Can anyone help me get on the right track with this? I'd even take a book or a chapter recommendation that would help me to build this intuition. My goal is growth, not the right answer (well, OK, it's both) but I want to appreciate the method as well as the result.

Thanks for your consideration of a math-bumbler muddling up your SE forum :)

Answer 1

You are trying to find a formula for the sum of the first $n$ even numbers: $2+4+\cdots+(2n-2)+2n$. If you notice that this sum can be written as $2(1+2+\cdots+(n-1)+n)$, then you can use your earlier result to get $2 \cdot \frac{n(n+1)}{2} = n(n+1)=n^2+n$ which is what you had.

However, if you want to do this from scratch using in induction, here is how you set it up. If you choose your base case to be $n=1$ then you are done: the sum of the first "one" even number is $2$, which is $n^2+n=1+1=2$. If you want to instead use the base case $n=2$, then the sum of the first two even numbers is $2+4=6$ which is $2^2+2=6$.
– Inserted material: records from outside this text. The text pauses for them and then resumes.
Pb$_{2}$SeI$_{2}$ (R-3m, #166) / ML-r2SCAN+rVV10 / hole eff. mass (ab plane) 0.45 m_0
K$_{2}$MgCoF$_{6}$ (P4/mmm, #123) / ML-r2SCAN+U / hole eff. mass (ab plane) 21.5 m_0
Ba$_{2}$TeSe (R3m, #160) / ML-r2SCAN+rVV10 / hole eff. mass (ab plane) 1.13 m_0
KInBrCl (P4mm, #99) / ML-r2SCAN+rVV10 / hole eff. mass (ab plane) 0.240 m_0
TlPa(SO4)2 (R-3) / ML-DFT (r2SCAN) / hole eff. mass (ab plane) 8.3 m_0
MnZnInF$_{6}$ (P312, #149) / ML-r2SCAN+U / hole eff. mass (ab plane) 2.39 m_0
Li$_{6}$CaZrF$_{12}$ (I4$_{1}$/amd, #141) / ML-DFT (r2SCAN) / hole eff. mass (ab plane) 10.8 m_0
AuNbF$_{6}$ (R-3, #148) / ML-DFT (r2SCAN) / hole eff. mass (ab plane) 5.3 m_0
Dy$_{3}$AuSiSe$_{7}$ (P6$_{3}$, #173) / ML-DFT (r2SCAN) / hole eff. mass (ab plane) 0.67 m_0
BaAt2 (I4/mmm) / ML-r2SCAN+rVV10 / hole eff. mass (ab plane) 1.32 m_0
GdBiV$_{2}$O$_{8}$ (P-3m1, #164) / ML-DFT (r2SCAN) / hole eff. mass (ab plane) 1.99 m_0
Sb2PdO4 (P4/ncc) / ML-DFT (r2SCAN) / hole eff. mass (ab plane) 2.14 m_0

So, we have assumed $$2+4+\cdots+2n=n^2+n\tag{$*$}$$ is true for some particular $n$, and we want to prove the analogous statement for $n+1$, that is, we want to prove $$2+4+\cdots+2n+(2n+2) = (n+1)^2+(n+1).$$ Well, using ($*$) we have \begin{align} [2+4+\cdots+2n]+(2n+2) &= (n^2+n) + 2n+2\\ &= (n^2+2n+1) + (n+1)\\ &= (n+1)^2+(n+1). \end{align}

Answer 2

Of course, you could find the answer in this case by simply multiplying both sides of the example by 2. However I don't think this would be instructive or illuminating.
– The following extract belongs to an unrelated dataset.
ML-r²SCAN predicts that triclinic Bi2OsO6 (No. 2) has a maximum on-site magnetic moment of 0.55 Bohr magnetons.

ML-r²SCAN gives trigonal RhAgIrGa2 (No. 143) a localized surface plasmon resonance quality factor −ε_1/ε_2 at 633 nm of 0.08.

First, keep in mind that induction frequently doesn't show "why" things are true in the elegant way you may be used to with deductive proofs. You just use the machinery as instructed, and out comes the result.

Induction however is a good tool for proving hypotheses, when you don't really know why they hold. The other benefit with induction, is it's very well suited to recursive algorithms (which are common in computer science).

Answer 3

Here is my general template for proof by induction.

I usually start writing it down before I even know the answer.

It always seems to work for me, so I hope that it will work for you.

---

First, show that this is true for $n=1$:

$\sum\limits_{k=1}^{1}2k=1^2+1$

Second, assume that this is true for $n$:

$\sum\limits_{k=1}^{n}2k=n^2+n$

Third, prove that this is true for $n+1$:

$\sum\limits_{k=1}^{n+1}2k=$

$\color\red{\sum\limits_{k=1}^{n}2k}+2(n+1)=$

$\color\red{n^2+n}+2(n+1)=$

$(n+1)^2+(n+1)$

---

Please note that the assumption is used only in the part marked red.

Answer 4

The thing about induction is that it's only useful for proving the result of the thing you're trying to prove and not so useful for arriving at the result. For example, we know that the sum of the first $n$ natural numbers is $\frac{n(n+1)}{2}$ and we can use induction to prove that, but how does one arrive at $\frac{n(n+1)}{2}$ in the first place?

Suppose that we didn't know what the sum of the first $n$ natural numbers are. We could guess that perhaps it's a quadratic function (just by looking at the sum of the first few sums, the formula is clearly not linear and it seems that a cubic function might grow a bit too fast). So let us suppose that the sum of the first $n$ natural numbers is given by $f(n)$ and that,

$$f(n) = An^2+Bn+C,$$

for some integers $A, B, C.$

We see that sum of the first natural is just $1$. Plugging into our formula, we get: $$1 = f(1) = A(1)^2+B(1)+C = A+B+C.$$

The sum of the first two natural numbers is $1+2 = 3$. Plugging into our formula, $$3 = f(2) = A(2)^2+B(2)+C = 4A+2B+C.$$

The sum of the first three natural numbers is $1+2+3 = 6$. Plugging into our formula, $$6 = f(3) = A(3)^2+B(3)+C = 9A+3B+C.$$

Notice that now we have a system of three linear equations with three variables: $$A+B+C = 1$$ $$4A+2B+C = 3$$ $$9A+3B+C = 6$$

Solving this system yields $A = \frac{1}{2}$, $B = \frac{1}{2}$, and $C=0$ which means that our function is given by, $$f(n) = An^2+Bn+C = \frac{1}{2}n^2+\frac{1}{2}n+0 = \frac{n(n+1)}{2}.$$

Note that this does not prove that $f(n)$ is actually $\frac{n(n+1)}{2}$. We've shown that if the function $f$ is quadratic, then it must be equal to $\frac{n(n+1)}{2}$. But at least we now have a formula to work with and we can use mathematical induction to actually prove the result (whereas our work earlier allowed us to obtain the result.)